The United States Ninth Circuit Court of Appeals filed its decision in Rizo v. Yovino on April 9, 2018. This landmark decision overturns the Court’s previous ruling in Kouba v. Allstate Ins. Co. (1982) which includes an employee’s prior salary as one of the factors other than sex[1] upon which disparities in pay may be based.

After being hired by a County Office of Education and receiving a salary in accordance with its hiring policy, Aileen Rizo discovered that she was placed on much lower salary step than her male colleagues who were hired subsequently. The Office of Education in Rizo’s county “does not rely on experience to set an employee’s initial salary.”[2] Rather, those hired by the company receive their previous salary and additional 5%.[3] The result, Rizo argued her suit, was men being placed at higher levels than their comparable female colleagues. The district court, in reviewing the case, agreed that the Office of Education’s pay structure based on previous income is “fraught with the risk it will perpetuate a discriminatory wage disparity between men and women.”[4]

In accordance with the Equal Pay Act of 1963, an employee alleging gender based discriminatory pay practices needs only to “[demonstrate] a wage disparity” and “she is not required to prove discriminatory intent.”[5] The Office of Education does not dispute a difference in pay correlated with employees’ gender. Instead, it insists the disparity results from one of the factors other than sex allowed for in the Equal Pay Act of 1963. “It acknowledges that if it is wrong, it has no defense to Rizo’s Equal Pay Act claim.

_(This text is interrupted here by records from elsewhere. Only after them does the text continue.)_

Compound	Case	Method	Remark	Result
amorphous phase of Al3O3N	reaction Al-N + H2O → Al-OH + H-N of one molecule with one Al-N bond, at one 1.82 Å bond picked as typical, with the attacked Al bonded to 2 O and 2 N, and the leaving N to 4 Al at angles of 106°, 115° and 127° to the bond, in the product	r2SCAN+rVV10	a learned potential made the glass; other bonds change too; the attacked bond doesn't fully break	distance from the attacked Al to the leaving N 1.83 Å; distance from the attacked Al to the molecule's O 1.90 Å; distance from the molecule's O to the transferred H 3.26 Å; distance from the leaving N to the transferred H 1.02 Å
amorphous phase of AlN	reaction Al-N + NH3 → Al-NH2 + H-N of one molecule with one Al-N bond, at one 1.84 Å bond picked as typical, with the attacked Al bonded to 4 N, and the leaving N to 4 Al at angles of 85°, 126° and 129° to the bond, with the molecule beside it, before it reacts	r2SCAN+rVV10	a learned potential made the glass; other bonds change too	distance from the attacked Al to the leaving N 1.88 Å; distance from the attacked Al to the molecule's N 2.01 Å; distance from the molecule's N to the transferred H 1.02 Å; distance from the leaving N to the transferred H 3.64 Å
Calculated properties

Q: What does the learned potential PET-OMATPES, at its own relaxed structure and not DFT's give for GdZn3O4 (space group P-1)?
A: The mean atomic volume of the MLFF-optimized structure is 13.41 Å3/atom, the ML-potential energy of formation for structures optimised with the same potential is -2.077 eV/atom and the MLIP energy above competing phases (MLIP-relaxed structures) is 105 meV/atom.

stannite Cu₂ZnGeS₄ in I-42m, +1% uniaxial strain along [001] by PET-OMat-S (machine-learned potential) -> atomic volume 19.1 A^3/atom
LiBGeS₄ in I-4, I-4 order with 78% unlike pairs by r2SCAN -> total energy minus that of the I-4 configuration in which 100% of pairs are unlike 35.98 meV per atom
ScBiSb₂S₃Te₃ in Pm by rev-vdW-DF2 -> CBM effective mass 0.44 m_e
Tl₂MgCl₂I₂ in I4/mmm, at 1.5 GPa by HSE06 -> computed band gap Eg 3.82 eV
La₃Co₂NiSn₃ in P-62m by PBEsol -> c33 150.9 GPa, c44 55.63 GPa, Poisson's ratio from the Hill-averaged bulk and shear moduli 0.298, longitudinal wave speed cL in a polycrystal 4.276 km s⁻¹, shear sound speed (polycrystalline) 2.295 km s⁻¹, θD^el 276.8 K
ZrTi₂V in P4/mmm by PBEsol -> E_form 0.07 eV atom⁻¹
HTT La₂NiO₄ by r²SCAN+rVV10 -> maximum site-projected spin moment 1.538 μ_B [experiment: La2NiO4 (phase not stated): ordered moment = 1.68 μB (for Ni, neutron diffraction)]
TlAgCdS₂ in P2/c by PET-OMAD-S (machine-learned potential) -> G_VRH 8.18 GPa, isotropic Young's modulus in the Voigt–Reuss–Hill (VRH) scheme 22.28 GPa, Poisson's ratio from the Hill-averaged bulk and shear moduli 0.362, longitudinal wave speed cL in a polycrystal 2.401 km s⁻¹, shear sound speed (polycrystalline) 1.117 km s⁻¹, θD^el 128.5 K
RbLiGeF6 in P312, +1% biaxial strain in the (11-20) plane by PBEsol0 -> energy at which optical absorption first reaches 10 per micrometre 10.04 eV, reflectance (589 nm) 2.072 %, index of refraction at 589 nm 1.336, imaginary part of the refractive index at 589 nm 0.000, index of refraction at 193 nm 1.382, imaginary part of the refractive index at 193 nm 0.000
Bi₂S₃ in P2₁/c by LDA (remark: doubtful: it includes the strain energy of another functional's geometry) -> E_form -0.36 eV atom⁻¹ [experiment: Bi2S3 (bismuthinite, Pnma): formation enthalpy = -143.1 kJ/mol]
Nd₂Co₂Al in Immm by PET-OMat-S (machine-learned potential) (remark: doubtful: it relaxed to a cell whose proportions differ from the given one's by over 8%) -> atomic volume 20.0 A^3/atom
LaCoZn3 in Pm-3m, at 10 GPa by PBEsol -> DOS within ~0.2 eV of EF 0.757 states/eV per atom, maximum site-projected spin moment 0.000 μ_B
ScRu₂ in Fd-3m by HSE06 -> atomic volume 15.9 A^3/atom
MgScAl6 in P4/mmm by PBEsol -> atomic volume 17.2 A^3/atom
V₂MoSi₅C₈ in R3m by PET-OMAD-S (machine-learned potential) -> G_VRH 99.21 GPa, isotropic Young's modulus in the Voigt–Reuss–Hill (VRH) scheme 257.0 GPa, c11 368.5 GPa, c12 127.3 GPa, c13 116.2 GPa, c33 428.8 GPa
InAl₂ in P-3m1, -3% biaxial strain in the (0001) plane, other dimensions held by r2SCAN (remark: without LO-TO splitting) -> highest Γ-point phonon frequency 287 cm-1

iridium oxide (IrO2) in P42/mnm, pressure: 3 GPa by PET-OMAD-S (machine-learned potential) -> atomic volume 10.4 A^3/atom [experimental value: IrO2 (P42/mnm) at ambient pressure: volume 10.68 Å³/atom (diffraction)]
silicon carbide (SiC) in P3m1, pressure: 7.5 GPa by DFT (PBEsol) (remark: without LO-TO splitting) -> top zone-centre optical mode 952 cm⁻¹ [experimental value: SiC (3C (zinc blende), F-43m) at ambient pressure: highest zone-centre phonon 797.5 cm⁻¹ (292 K, FTIR reflectance)]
According to TPSS, PdNiSi2 (P21) (-0.75% uniaxial strain along [001]) has a density of electronic states g(E) within roughly 0.2 eV on either side of the Fermi level of 0.304 states/eV per atom.
At the PBEsol level, CaLa2Zr (P-3m1) shows a density of electronic states g(E) within roughly 0.2 eV on either side of the Fermi level of 1.195 states/eV per atom and a Fermi-surface average of vF of 2.648 10⁵ m/s.
At the r2SCAN+D3(BJ) level, trigonal ordered ZrSnS3.5Se0.5 (P3m1) (at 0.5 GPa) shows a relative volume variation of -1.658 %.
At the PBE+D3(BJ) level, monoclinic tantalum tungsten sulfide (Ta2WS6) (Cm) (+2% biaxial strain in the (001) plane, other dimensions held) shows an average nearest-neighbor distance of 2.441 Å, a shortest bond length from S to its first coordination sphere of 2.431 Å and a largest S–ligand distance in the first coordination shell of 2.477 Å.
At the MACE-MPA-0 (machine-learned potential) level, a 2D form of tungsten sulfide (WS2) (-1.5% uniaxial strain in its plane, at right angles to a shortest lattice vector) shows a strain energy of 1.742 meV per atom and a uniaxial membrane stress (negative in compression) of -1.254 N/m.
At the PBE level, cubic barium yttrium niobium oxide (Ba2YNbO6) (Fm-3m) (on the lattice of Ba2ScNbO6) shows a lowest zone-centre optic mode frequency (negative when imaginary) of -105.5 cm^-1, a mean high-frequency relative permittivity of 4.829, a mean long-wavelength refractive index of 2.197 and a birefringence Δn (ne − no) of 0.000.
According to PBE+U, tetragonal Ba3V2O5F2 (I4/mmm) has a cell parameter a of 4.041 Å and a unit-cell parameter c of 22.62 Å.
According to PBE+D3(BJ), rhombohedral ordered GaTe0.25Se0.5S0.25 (R3m) has a formation energy per atom of -0.50 eV per atom.
In the lab, HfN (rock salt, Fm-3m) shows a shear modulus of 174 GPa and a Young's modulus of 498 GPa (orientation average from single-crystal elastic constants). At the PBEsol level, hexagonal hafnium nitride (HfN) (P63/mmc) shows a density of electronic states g(E) within roughly 0.2 eV on either side of the Fermi level of 0.254 states/eV per atom, a polycrystalline shear modulus in the Voigt-Reuss-Hill approximation of 174.9 GPa, a VRH Young's modulus of 436.0 GPa, an elastic modulus C11 of 556.1 GPa, an elastic modulus C12 of 155.9 GPa and an elastic modulus C13 of 142.3 GPa.
According to r2SCAN, tetragonal barium tin titanium oxide (BaSnTi2O6) (P4/mmm) (remark: doubtful) has a me* of 0.66 m_e.
According to PBE, monoclinic hafnium zirconium nitride (HfZr2N3) (P21/m) (+1% uniaxial strain along [100]) has a density of electronic states g(E) within roughly 0.4 eV on either side of the Fermi level of 0.313 states/eV per atom, a strain energy of 1.279 meV per atom and a tension-positive uniaxial stress of 3.486 GPa.
At the LAK level, orthorhombic cobalt platinum fluoride (CoPtF4) (Cmmm) (remark: doubtful: the run may have ended in a false, metastable or unconverged electronic or spin state) shows a magnetic moment per atom of 0.52 μ_B/atom.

On this basis, then, is the Ninth Circuit Court’s ruling made. In its ruling and written opinion, the Ninth Circuit Court not only upholds the ruling of the district court, but gives definition to the ambiguous phrase “any other factor other than sex.”[6] Justice Reinhart writes that these factors are “limited to legitimate, job-related factors such as a prospective employee’s experience, educational background, ability, or prior job performance.”[7]

[1]Equal Pay Act, Vol. 88-38. Washington D.C.: United States Congress.

[2]Rizo v. Yovino, 854 F. 3d 1161 (2018), 2.

[3]Ibid., 8.

[4]Id.At 9212 (statement of Rep. Donohue).

[5]Rizo v. Yovino, 854 F. 3d 1161 (2018), 11.

[6]Equal Pay Act, Vol. 88-38. Washington D.C.: United States Congress.

[7]Rizo v. Yovino, 854 F. 3d 1161 (2018), 2.